◆ WORK REQUIRED: Provide only the number of lines in the following data that contain "learned".

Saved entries
<<<<

In experiments on InAgTe2 (I-42d), the formation enthalpy is -115 kJ/mol (at 298 K, by electromotive force measurements). Calculations on chalcopyrite InAgTe₂ with DFT (PBE) (remark: doubtful: it includes the strain energy of another functional's geometry) yield a formation energy per atom of -0.23 eV per atom.
With DFT (PBE), we obtain for ScInGaAlO6 in R3 (2 + 2 superlattice) a formation energy per atom of -2.42 eV per atom.
With LAK, we obtain for α-SnCsI₃ (remark: doubtful: it includes the strain energy of another functional's geometry) a formation energy per atom of -1.17 eV per atom.
With optB88-vdW, we obtain for ordered PbSnSTe₀.₅Se₀.₅ in Pm (SL with (m, n) = (3, 3)) a formation energy per atom of -0.54 eV per atom.
In the lab, CaCl2 (hydrophilite, Pnnm) shows a formation enthalpy of -795.8 kJ/mol, or -2.749 eV/atom (298.15 K). Calculations on CaCl2 in Fm-3m with revPBE yield a formation energy per atom of -2.29 eV per atom.
With r2SCAN meta-GGA, we obtain for AlScBi₂O₆ in R3m (SL with (m, n) = (1, 1)) (remark: doubtful: it includes the strain energy of another functional's geometry) a formation energy per atom of -2.44 eV per atom.
Calculations on SnPdTe₂ in P2₁/m with DFT-LDA (remark: doubtful: it includes the strain energy of another functional's geometry) yield a formation energy per atom of -0.23 eV per atom.
Calculations on AgMgLi₂ in P4/mmm (SL with (m, n) = (1, 1)) with DFT (PBEsol) yield a formation energy per atom of -0.15 eV per atom.
Calculations on ordered Na₀.₅Li₀.₅SbSe₂ in Pmm2 (SL with (m, n) = (3, 3)) with r2SCAN meta-GGA yield a formation energy per atom of -0.69 eV per atom.
Calculations on VWTaTiC₂ in Pm (SL with (m, n) = (2, 2)) with DFT (PBE) yield a formation energy per atom of -0.52 eV per atom.
Calculations on ZnAgMn₆N₂ in P4/mmm with PET-OMat-S (machine-learned potential) yield a formation energy per atom of -0.21 eV per atom.
With SCAN, we obtain for NbCoPtAl in Pmmm (remark: doubtful: it includes the strain energy of another functional's geometry) a formation energy per atom of -0.54 eV per atom.
With MACE-MPA-0+D3(BJ) (machine-learned potential), we obtain for Mg₃AsP in P4̄2m (SL with (m, n) = (2, 2)) a formation energy per atom of -0.45 eV per atom.
With r2SCAN meta-GGA, we obtain for Zn₃Hg₂CdSe₃S₃ in Cm (SL with (m, n) = (1, 1)) a formation energy per atom of -0.60 eV per atom.
With DFT (PBEsol), we obtain for ordered Li₂InSb₀.₅As₀.₅ in P4/mmm (SL with (m, n) = (1, 1)) a formation energy per atom of -0.35 eV per atom.
Calculations on ordered Cd₀.₅Zn₀.₅O in Pmc2₁ with SevenNet-l3i5 (machine-learned potential) yield a formation energy per atom of -1.21 eV per atom.
Calculations on ordered Be₄CuMg₀.₅Cd₀.₅ in P4̄m2 (SL with (m, n) = (2, 2)) with SevenNet-0 (machine-learned potential) yield a formation energy per atom of 0.00 eV per atom.
Calculations on a sheet of WSSe with r²SCAN+rVV10 (remark: doubtful: it includes the strain energy of another functional's geometry) yield a formation energy per atom of -0.71 eV per atom.
Calculations on ordered Sn₀.₅Ge₀.₅SSe₀.₇₅Te₀.₂₅ in P3m1 (SL with (m, n) = (2, 2)) with r²SCAN+rVV10 (remark: doubtful: it includes the strain energy of another functional's geometry) yield a formation energy per atom of -0.28 eV per atom.
With r2SCAN meta-GGA, we obtain for GaAlCO in R3m (SL with (m, n) = (2, 2)) (remark: doubtful: it includes the strain energy of another functional's geometry) a formation energy per atom of -0.91 eV per atom.
With optB88-vdW, we obtain for ZrHfSO in P3m1 (SL with (m, n) = (1, 1)) a formation energy per atom of -2.08 eV per atom.
With PET-MAD-S 1.6 (machine-learned potential), we obtain for ordered Zn₀.₅Hg₀.₅S₀.₅Te₀.₅ in P3m1 a formation energy per atom of -0.45 eV per atom.
Calculations on AlIn₂N₃ in P3m1 with PBE+D3 (remark: doubtful: it includes the strain energy of another functional's geometry) yield a formation energy per atom of -0.37 eV per atom.
Calculations on MoTiN₂ in P6̄m2 with revTPSS (remark: doubtful: it includes the strain energy of another functional's geometry) yield a formation energy per atom of -1.09 eV per atom.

>>>>

◆ THE COMPLETED TASK: 5